Time magazine's London Bureau chief, J.F.O. ("Jef") McAllister will speak on campus on Monday, Feb. 20, as the next Poynter Fellow in Journalism at Yale.

McAllister will give a talk titled "Running the World Without Really Trying: The Decline of Foreign News in America and Why It Is Dangerous" at 5 p.m. in Rm. 119 of William L. Harkness Hall, 100 Wall St. Earlier that day, at 4 p.m., he will be the guest at a master's tea at the Ezra Stiles College master's house, 19 Tower Pkwy. Both events are free and open to the public.

As Time's London Bureau chief, a post he has held since 1999, McAllister supervises coverage of the city and region for Time and Time International.
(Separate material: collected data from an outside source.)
Simulation summary

formula, theory, result
bimolecular gas-phase abstraction step SiH3 + NbCl5 → SiH3Cl + NbCl4, ωB97X-D3(BJ), "q_Nb (Hirshfeld, product 1) 0.67 e; r(Si–Cl) for the bond formed in the second product 2.05 Å; Mayer bond order between the newly bonded Si and Cl atoms in the second product 1.13; Hirshfeld charge on Si in the second product 0.34 e"
the gas-phase abstraction Nb(CH3)3Cl2 + SiH3 → Nb(CH3)3Cl + SiH3Cl, ωB97X-D3(BJ), "q_Nb (Hirshfeld, product 1) 0.73 e; r(Si–Cl) for the bond formed in the second product 2.05 Å; Mayer bond order between the newly bonded Si and Cl atoms in the second product 1.13; Hirshfeld charge on Si in the second product 0.34 e"
bimolecular gas-phase abstraction step CH3 + NbI5 → CH3I + NbI4, ωB97X-D3(BJ), "q_Nb (Hirshfeld, product 1) 0.40 e; r(C–I) for the bond formed in the second product 2.12 Å; Mayer bond order between the newly bonded C and I atoms in the second product 1.05; Hirshfeld charge on C in the second product -0.12 e"
bimolecular gas-phase abstraction step SiCl3 + NbBr5 → SiBrCl3 + NbBr4, ωB97X-D3(BJ), "q_Nb (Hirshfeld, product 1) 0.55 e; r(Si–Br) for the bond formed in the second product 2.18 Å; Mayer bond order between the newly bonded Si and Br atoms in the second product 1.25; Hirshfeld charge on Si in the second product 0.32 e"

Calculated properties

At the DFT (r2SCAN) level, a neutral Ag interstitial in Mg4La5Ag (P4/mmm) (40-atom cell, from the pure elements) shows a formation energy E_f of 0.68 eV.
At the optPBE-vdW level, Re3Fe3Ga2 (Pmmm, #47) shows a density of states within about 0.4 eV of the Fermi energy of 0.946 states/eV per atom, a spin polarization near EF of -15.27 % and a maximum spin magnetic moment on a single atom of 2.390 μ_B.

Calculations on Na2SiO3 in Cmc21 with B3LYP yield a unit-cell parameter a of 10.562 Å, a unit-cell parameter b of 6.108 Å and a c of 4.849 Å. Experiment gives it a = 10.43, b = 6.02, c = 4.81 Å (diffraction, on the paper's own axes).
Calculations on PbBiO₂Cl in Cmcm, No. 63 with DFT-HSE06 yield an E_form of -1.2 eV per atom.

Simulation summary

La<sub>4</sub>Pd<sub>5</sub>In (space group P4/mmm); r2SCAN; ΔH<sub>f</sub>: -0.72 eV per atom
Ga<sub>2</sub>Al<sub>2</sub>PSb<sub>3</sub> (space group C2); r2SCAN; ΔH<sub>f</sub>: -0.31 eV per atom
Ca8Zn6AlCd (space group Cmmm); PBEsol; ΔH<sub>f</sub>: -0.21 eV per atom
In<sub>3</sub>B<sub>2</sub>As<sub>2</sub>Sb<sub>3</sub> (space group R3m); r2SCAN; ΔH<sub>f</sub>: 0.39 eV per atom
MnAu<sub>5</sub>Sb (space group P4/mmm); MACE-MPA-0 (machine-learned potential); ΔH<sub>f</sub>: -0.01 eV per atom
MgZrN<sub>2</sub> (space group I4<sub>1</sub>/amd); HSE06 (remark: doubtful: it includes the strain energy of another functional's geometry); ΔH<sub>f</sub>: -1.54 eV per atom
VB<sub>4</sub> (space group Immm); N12; ΔH<sub>f</sub>: -0.40 eV per atom
Mn2Hg2STe3 (space group R3m); PBEsol (remark: not the ground state); ΔH<sub>f</sub>: -0.04 eV per atom
NbVInC (space group P-3m1); LDA (remark: doubtful: it includes the strain energy of another functional's geometry); ΔH<sub>f</sub>: -0.46 eV per atom
BeCdHgSe3 (space group P3m1); HSE06; ΔH<sub>f</sub>: -0.54 eV per atom
ScPt<sub>5</sub>In<sub>2</sub> (space group I4/mmm); PBEsol; ΔH<sub>f</sub>: -0.70 eV per atom
Ta<sub>2</sub>MoRu<sub>8</sub>Ni (space group P3m1); PET-OMat-S (machine-learned potential); ΔH<sub>f</sub>: 0.09 eV per atom
ScPb<sub>2</sub>PO<sub>6</sub> (space group P4/mmm); r2SCAN; ΔH<sub>f</sub>: -1.99 eV per atom
GeSiCSn (space group Pmm2); optB88-vdW (remark: doubtful: it includes the strain energy of another functional's geometry); ΔH<sub>f</sub>: 0.51 eV per atom
Cd<sub>2</sub>Hg<sub>4</sub>Se<sub>3</sub>S<sub>3</sub> (space group P1); WC (remark: doubtful: it includes the strain energy of another functional's geometry); ΔH<sub>f</sub>: -0.38 eV per atom
AgN4Sr8 (space group R-3m, no. 166); PBEsol; ΔH<sub>f</sub>: -0.58 eV per atom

He previously served as deputy chief of the magazine's Washington Bureau from 1997 to 1999 and was crucial to Time's coverage of the Clinton White House and the Kenneth Starr investigaton. Prior to that he was Time's White House correspondent from 1995 until 1997.

McAllister served as diplomatic correspondent, beginning in 1994, accompanying Secretaries of State James Baker, Lawrence Eagleburger and Warren Christopher on their foreign travels, and contributing to more than 40 cover stories on diplomacy.

An alumnus of both Yale College and the Yale Law School, McAllister worked as a stringer in Time's Washington, London and Boston bureaus during his undergraduate years. He graduated summa cum laude from Yale with a concentration in American diplomatic history, afterwards working in Manila as a Luce Scholar for an Asian news service. As a Marshall Scholar he earned a Ph.D. in history from Oxford, and while there also wrote the memoirs of U. Alexis Johnson, an ambassador to Japan and under secretary of state. After graduating from the Yale Law School, McAllister clerked for a federal judge and worked as a corporate lawyer in New York.

After returning to Washington, D.C., in 1989 to cover the State Department for Time, McAllister covered Gulf War diplomacy, the Middle East peace talks, the tensions over North Korea's nuclear program, U.S. relations with the Soviet Union and Russia, and the U.S. deployments to Somalia and Haiti.